> **Requirement**:
The expected answer is every line of the material, reproduced exactly.

> **Provided data**:
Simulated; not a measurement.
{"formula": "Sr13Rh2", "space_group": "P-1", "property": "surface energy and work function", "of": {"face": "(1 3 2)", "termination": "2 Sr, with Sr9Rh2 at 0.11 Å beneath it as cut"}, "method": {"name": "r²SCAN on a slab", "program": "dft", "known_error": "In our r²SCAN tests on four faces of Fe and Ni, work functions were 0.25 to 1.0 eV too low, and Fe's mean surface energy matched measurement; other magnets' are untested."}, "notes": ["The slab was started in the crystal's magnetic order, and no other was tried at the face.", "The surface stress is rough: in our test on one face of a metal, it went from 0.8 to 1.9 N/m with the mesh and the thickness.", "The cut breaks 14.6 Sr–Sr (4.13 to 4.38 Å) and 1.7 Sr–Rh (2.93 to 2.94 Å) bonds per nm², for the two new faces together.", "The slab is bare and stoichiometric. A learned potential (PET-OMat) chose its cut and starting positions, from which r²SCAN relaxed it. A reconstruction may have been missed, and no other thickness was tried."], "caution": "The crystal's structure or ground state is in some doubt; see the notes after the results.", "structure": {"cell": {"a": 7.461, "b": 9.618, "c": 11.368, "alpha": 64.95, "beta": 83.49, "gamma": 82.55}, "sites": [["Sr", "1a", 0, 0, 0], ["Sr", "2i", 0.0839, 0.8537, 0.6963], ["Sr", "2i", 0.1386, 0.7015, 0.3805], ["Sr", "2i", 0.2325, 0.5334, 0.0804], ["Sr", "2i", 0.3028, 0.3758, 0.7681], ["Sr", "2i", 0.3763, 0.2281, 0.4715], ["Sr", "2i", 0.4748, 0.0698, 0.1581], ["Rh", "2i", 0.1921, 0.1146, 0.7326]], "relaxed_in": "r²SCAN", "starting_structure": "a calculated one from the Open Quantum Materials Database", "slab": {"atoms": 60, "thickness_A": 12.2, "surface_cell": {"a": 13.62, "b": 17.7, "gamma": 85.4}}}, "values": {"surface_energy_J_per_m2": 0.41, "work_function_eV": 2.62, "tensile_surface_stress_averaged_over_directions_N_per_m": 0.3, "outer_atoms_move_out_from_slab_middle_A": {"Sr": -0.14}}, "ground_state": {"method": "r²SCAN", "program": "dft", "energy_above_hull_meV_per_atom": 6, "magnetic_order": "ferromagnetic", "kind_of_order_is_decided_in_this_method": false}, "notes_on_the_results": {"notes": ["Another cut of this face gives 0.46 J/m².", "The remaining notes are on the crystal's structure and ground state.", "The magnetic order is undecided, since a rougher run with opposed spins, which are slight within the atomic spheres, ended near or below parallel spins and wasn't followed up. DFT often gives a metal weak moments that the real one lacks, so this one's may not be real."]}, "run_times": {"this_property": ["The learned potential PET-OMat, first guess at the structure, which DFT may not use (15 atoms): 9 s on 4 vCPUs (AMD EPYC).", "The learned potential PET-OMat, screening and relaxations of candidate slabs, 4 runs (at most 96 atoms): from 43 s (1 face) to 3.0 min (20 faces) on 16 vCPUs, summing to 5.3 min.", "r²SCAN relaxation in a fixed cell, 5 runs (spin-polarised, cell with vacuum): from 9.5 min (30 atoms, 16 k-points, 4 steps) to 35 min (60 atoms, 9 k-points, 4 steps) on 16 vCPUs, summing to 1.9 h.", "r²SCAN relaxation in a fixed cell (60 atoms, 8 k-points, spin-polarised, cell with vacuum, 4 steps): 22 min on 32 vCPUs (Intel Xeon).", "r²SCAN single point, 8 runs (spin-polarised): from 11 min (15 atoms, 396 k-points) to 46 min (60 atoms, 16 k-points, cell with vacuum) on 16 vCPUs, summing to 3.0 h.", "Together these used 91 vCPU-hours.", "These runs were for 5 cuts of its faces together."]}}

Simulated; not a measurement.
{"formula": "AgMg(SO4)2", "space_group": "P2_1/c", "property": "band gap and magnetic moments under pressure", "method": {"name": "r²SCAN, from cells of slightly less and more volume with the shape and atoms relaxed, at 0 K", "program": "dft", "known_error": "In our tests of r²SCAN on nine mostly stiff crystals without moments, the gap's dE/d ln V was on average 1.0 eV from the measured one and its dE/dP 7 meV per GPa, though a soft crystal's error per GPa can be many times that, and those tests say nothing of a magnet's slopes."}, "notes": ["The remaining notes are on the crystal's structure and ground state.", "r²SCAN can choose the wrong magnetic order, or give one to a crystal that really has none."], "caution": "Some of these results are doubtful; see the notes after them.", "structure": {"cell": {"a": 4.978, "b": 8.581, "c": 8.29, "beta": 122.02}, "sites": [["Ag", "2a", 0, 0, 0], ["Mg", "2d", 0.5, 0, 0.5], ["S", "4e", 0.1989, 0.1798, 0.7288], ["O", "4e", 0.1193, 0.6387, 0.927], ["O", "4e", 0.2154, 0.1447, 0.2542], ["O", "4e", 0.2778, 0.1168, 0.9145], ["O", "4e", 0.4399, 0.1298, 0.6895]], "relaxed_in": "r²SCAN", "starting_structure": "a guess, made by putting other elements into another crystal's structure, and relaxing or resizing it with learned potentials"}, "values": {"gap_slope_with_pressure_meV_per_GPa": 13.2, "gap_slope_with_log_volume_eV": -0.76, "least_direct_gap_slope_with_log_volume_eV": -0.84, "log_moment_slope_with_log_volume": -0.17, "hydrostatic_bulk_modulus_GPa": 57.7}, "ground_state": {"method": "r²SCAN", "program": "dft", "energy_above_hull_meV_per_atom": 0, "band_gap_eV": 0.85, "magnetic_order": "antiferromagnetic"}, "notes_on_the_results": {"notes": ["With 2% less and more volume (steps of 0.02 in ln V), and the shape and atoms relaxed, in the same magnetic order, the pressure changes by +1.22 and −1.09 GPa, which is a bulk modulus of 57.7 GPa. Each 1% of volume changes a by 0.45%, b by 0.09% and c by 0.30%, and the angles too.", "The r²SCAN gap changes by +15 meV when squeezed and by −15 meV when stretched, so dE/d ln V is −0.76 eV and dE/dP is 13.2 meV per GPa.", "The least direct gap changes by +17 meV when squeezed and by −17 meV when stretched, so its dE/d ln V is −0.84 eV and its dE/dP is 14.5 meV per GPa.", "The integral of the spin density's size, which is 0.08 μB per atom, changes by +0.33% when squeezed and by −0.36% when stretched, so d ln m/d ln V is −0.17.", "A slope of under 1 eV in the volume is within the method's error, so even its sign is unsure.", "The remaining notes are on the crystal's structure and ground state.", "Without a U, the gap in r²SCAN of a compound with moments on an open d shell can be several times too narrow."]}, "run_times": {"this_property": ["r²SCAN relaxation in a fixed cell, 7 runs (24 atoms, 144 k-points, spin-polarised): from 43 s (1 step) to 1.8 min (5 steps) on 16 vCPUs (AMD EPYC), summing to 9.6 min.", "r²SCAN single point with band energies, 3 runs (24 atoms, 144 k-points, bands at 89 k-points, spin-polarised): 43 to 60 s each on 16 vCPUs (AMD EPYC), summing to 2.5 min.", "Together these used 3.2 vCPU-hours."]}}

> **Response to the task**:
Simulated; not a measurement.
{"formula": "Sr13Rh2", "space_group": "P-1", "property": "surface energy and work function", "of": {"face": "(1 3 2)", "termination": "2 Sr, with Sr9Rh2 at 0.11 Å beneath it as cut"}, "method": {"name": "r²SCAN on a slab", "program": "dft", "known_error": "In our r²SCAN tests on four faces of Fe and Ni, work functions were 0.25 to 1.0 eV too low, and Fe's mean surface energy matched measurement; other magnets' are untested."}, "notes": ["The slab was started in the crystal's magnetic order, and no other was tried at the face.", "The surface stress is rough: in our test on one face of a metal, it went from 0.8 to 1.9 N/m with the mesh and the thickness.", "The cut breaks 14.6 Sr–Sr (4.13 to 4.38 Å) and 1.7 Sr–Rh (2.93 to 2.94 Å) bonds per nm², for the two new faces together.", "The slab is bare and stoichiometric. A learned potential (PET-OMat) chose its cut and starting positions, from which r²SCAN relaxed it. A reconstruction may have been missed, and no other thickness was tried."], "caution": "The crystal's structure or ground state is in some doubt; see the notes after the results.", "structure": {"cell": {"a": 7.461, "b": 9.618, "c": 11.368, "alpha": 64.95, "beta": 83.49, "gamma": 82.55}, "sites": [["Sr", "1a", 0, 0, 0], ["Sr", "2i", 0.0839, 0.8537, 0.6963], ["Sr", "2i", 0.1386, 0.7015, 0.3805], ["Sr", "2i", 0.2325, 0.5334, 0.0804], ["Sr", "2i", 0.3028, 0.3758, 0.7681], ["Sr", "2i", 0.3763, 0.2281, 0.4715], ["Sr", "2i", 0.4748, 0.0698, 0.1581], ["Rh", "2i", 0.1921, 0.1146, 0.7326]], "relaxed_in": "r²SCAN", "starting_structure": "a calculated one from the Open Quantum Materials Database", "slab": {"atoms": 60, "thickness_A": 12.2, "surface_cell": {"a": 13.62, "b": 17.7, "gamma": 85.4}}}, "values": {"surface_energy_J_per_m2": 0.41, "work_function_eV": 2.62, "tensile_surface_stress_averaged_over_directions_N_per_m": 0.3, "outer_atoms_move_out_from_slab_middle_A": {"Sr": -0.14}}, "ground_state": {"method": "r²SCAN", "program": "dft", "energy_above_hull_meV_per_atom": 6, "magnetic_order": "ferromagnetic", "kind_of_order_is_decided_in_this_method": false}, "notes_on_the_results": {"notes": ["Another cut of this face gives 0.46 J/m².", "The remaining notes are on the crystal's structure and ground state.", "The magnetic order is undecided, since a rougher run with opposed spins, which are slight within the atomic spheres, ended near or below parallel spins and wasn't followed up. DFT often gives a metal weak moments that the real one lacks, so this one's may not be real."]}, "run_times": {"this_property": ["The learned potential PET-OMat, first guess at the structure, which DFT may not use (15 atoms): 9 s on 4 vCPUs (AMD EPYC).", "The learned potential PET-OMat, screening and relaxations of candidate slabs, 4 runs (at most 96 atoms): from 43 s (1 face) to 3.0 min (20 faces) on 16 vCPUs, summing to 5.3 min.", "r²SCAN relaxation in a fixed cell, 5 runs (spin-polarised, cell with vacuum): from 9.5 min (30 atoms, 16 k-points, 4 steps) to 35 min (60 atoms, 9 k-points, 4 steps) on 16 vCPUs, summing to 1.9 h.", "r²SCAN relaxation in a fixed cell (60 atoms, 8 k-points, spin-polarised, cell with vacuum, 4 steps): 22 min on 32 vCPUs (Intel Xeon).", "r²SCAN single point, 8 runs (spin-polarised): from 11 min (15 atoms, 396 k-points) to 46 min (60 atoms, 16 k-points, cell with vacuum) on 16 vCPUs, summing to 3.0 h.", "Together these used 91 vCPU-hours.", "These runs were for 5 cuts of its faces together."]}}

Simulated; not a measurement.
{"formula": "AgMg(SO4)2", "space_group": "P2_1/c", "property": "band gap and magnetic moments under pressure", "method": {"name": "r²SCAN, from cells of slightly less and more volume with the shape and atoms relaxed, at 0 K", "program": "dft", "known_error": "In our tests of r²SCAN on nine mostly stiff crystals without moments, the gap's dE/d ln V was on average 1.0 eV from the measured one and its dE/dP 7 meV per GPa, though a soft crystal's error per GPa can be many times that, and those tests say nothing of a magnet's slopes."}, "notes": ["The remaining notes are on the crystal's structure and ground state.", "r²SCAN can choose the wrong magnetic order, or give one to a crystal that really has none."], "caution": "Some of these results are doubtful; see the notes after them.", "structure": {"cell": {"a": 4.978, "b": 8.581, "c": 8.29, "beta": 122.02}, "sites": [["Ag", "2a", 0, 0, 0], ["Mg", "2d", 0.5, 0, 0.5], ["S", "4e", 0.1989, 0.1798, 0.7288], ["O", "4e", 0.1193, 0.6387, 0.927], ["O", "4e", 0.2154, 0.1447, 0.2542], ["O", "4e", 0.2778, 0.1168, 0.9145], ["O", "4e", 0.4399, 0.1298, 0.6895]], "relaxed_in": "r²SCAN", "starting_structure": "a guess, made by putting other elements into another crystal's structure, and relaxing or resizing it with learned potentials"}, "values": {"gap_slope_with_pressure_meV_per_GPa": 13.2, "gap_slope_with_log_volume_eV": -0.76, "least_direct_gap_slope_with_log_volume_eV": -0.84, "log_moment_slope_with_log_volume": -0.17, "hydrostatic_bulk_modulus_GPa": 57.7}, "ground_state": {"method": "r²SCAN", "program": "dft", "energy_above_hull_meV_per_atom": 0, "band_gap_eV": 0.85, "magnetic_order": "antiferromagnetic"}, "notes_on_the_results": {"notes": ["With 2% less and more volume (steps of 0.02 in ln V), and the shape and atoms relaxed, in the same magnetic order, the pressure changes by +1.22 and −1.09 GPa, which is a bulk modulus of 57.7 GPa. Each 1% of volume changes a by 0.45%, b by 0.09% and c by 0.30%, and the angles too.", "The r²SCAN gap changes by +15 meV when squeezed and by −15 meV when stretched, so dE/d ln V is −0.76 eV and dE/dP is 13.2 meV per GPa.", "The least direct gap changes by +17 meV when squeezed and by −17 meV when stretched, so its dE/d ln V is −0.84 eV and its dE/dP is 14.5 meV per GPa.", "The integral of the spin density's size, which is 0.08 μB per atom, changes by +0.33% when squeezed and by −0.36% when stretched, so d ln m/d ln V is −0.17.", "A slope of under 1 eV in the volume is within the method's error, so even its sign is unsure.", "The remaining notes are on the crystal's structure and ground state.", "Without a U, the gap in r²SCAN of a compound with moments on an open d shell can be several times too narrow."]}, "run_times": {"this_property": ["r²SCAN relaxation in a fixed cell, 7 runs (24 atoms, 144 k-points, spin-polarised): from 43 s (1 step) to 1.8 min (5 steps) on 16 vCPUs (AMD EPYC), summing to 9.6 min.", "r²SCAN single point with band energies, 3 runs (24 atoms, 144 k-points, bands at 89 k-points, spin-polarised): 43 to 60 s each on 16 vCPUs (AMD EPYC), summing to 2.5 min.", "Together these used 3.2 vCPU-hours."]}}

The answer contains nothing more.